REVIVAL IN THE ARTIC - RUSSIAN INUIT


The last week of August Bill, an evangelist from Ottawa, held a series of meetings in Gouverneur, New York. Gouverneur was a difficult or hard place when Charles Finney held meetings 160+ years ago. It is even a harder place today. He is known for a healing ministry but the meetings in August were definitely more like renewal meetings.

The reason I'm sharing this is that he spoke of the revival in Arctic Canada among the Eskimo (Inuit). Then last week we received the latest issue of Spread the Fire from TACF. In that issue was an article about the Eskimo revival. I thought I would share some other exciting news that Prankard shared concerning Arctic Russia.

He found out that there were Inuit in Arctic Russia as well and that these Russian Inuit were an "unreached people." It seems that in all the years of Russian control, not even the Russian Orthodox Church had had any contact with these people.

In 1994 he arranged an outreach to the Russian Arctic and took a team of nine Inuits with him. They found the Inuit people open to the Gospel and many, many were saved. The team had to take a helicopter to a village, share the Gospel and then leave to the next village. The Russian Inuit got saved, a prayer was said over them that the Holy Spirit would keep them, and they were given a Bible in their language. That was it.

Nine months later the team of Canadian Inuit returned with Bill. They were apprehensive about what they would find. The Russian Inuit hadn't really received any teaching. When the team arrived in Arctic Russia they found on-fire Christians. In one village 1100 of 1200 Inuit were saved (all adult men in the village were saved).

It seems that since the Russian Inuit had no teaching they were forced to rely on the Bible and the Holy Spirit for guidiance--they just didn't know any better. :-) They did't know anything about church but they did discover that the Book of Acts wrote about church. In Acts, the believers met daily. So the Inuit met daily. In Acts, believers asked the Father for the Baptism of the Holy Spirit and received. The Inuit asked the Father and received. Deliverance, healings, gifts of the Spirit were all freely available to the Inuit. They just didn't know any better-- they thought the Book of Acts and the New Testament letters described NORMAL church life!

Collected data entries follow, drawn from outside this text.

Estimates, from a fitted model

compound | ML-estimated thermal conductivity [W/(m K)]
Ho3Se4O12F (P63mc, hexagonal), 1.63
LiBr0.39Cl0.61, 1.61
SrLaS3CoF, 1.44
Cd3OSn, 12.4
MnAs2 (P21/c, monoclinic), 4.12
Ag3NaSe2, 0.356
Mg2YbAs2, 3.57
YbAsFe, 3.41
Ta4GeO4, 7.2
GaTi2AgO6, 2.01
CdCeTe3, 0.83
In5Sb3SnTe, 2.06
YSiSb, 15.9
ZnCo1.52Sn0.48S4, 2.64
RbAlS2, 1.66
AgP2Sm, 15.0
TiNa2O3, 2.85
Li0.95Na0.05F, 7.6
Sr4Ag0.237Cu0.711Mg, 7.2
Cu3As0.21Sb0.79S4, 2.76
Al2Ni, 91
Tb3K2Si2Se8I3, 0.63
AgPrRb2Br6, 0.350
Cu0.2Ag0.8I, 0.279
ScAgTe2, 1.00
Cs2I6Zr, 0.463
TaMnS3, 4.52
Ce2K3I6Cl3 (P-3m1, trigonal), 0.58
Sb4InPt4, 16.8
Gd1.95Cu0.05O3, 4.27
Zr3Ca20Ge2N20, 2.65
AgSm5S8, 1.24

All on their own, the Russian Inuit decided to send missionaries to villages which had not heard the Gospel. Yes, they are facing opposition and persecution as well. (I believe they weren't surprised, having read the New Testament. Probably thought that was normal too.)

Bill said that these people were so isolated that they had never heard of Canada or the United States. Of course they had also never heard of Toronto, Vineyard. But in their services they acted like they had. The Canadian team saw Inuit do crunches, laugh, shake, the whole Toronto blessing repertoire of manifestations. The Russian Inuit had the peculiar notion that this was all part of a normal, everyday church service. I guess they just didn't know any better.

We have a prayer meeting every other Friday night in our home. At our last meeting we decided that our standard operating procedure would be to ask ourselves, "What would a Russian Eskimo do in this situation?" I guess we just don't want to know any better.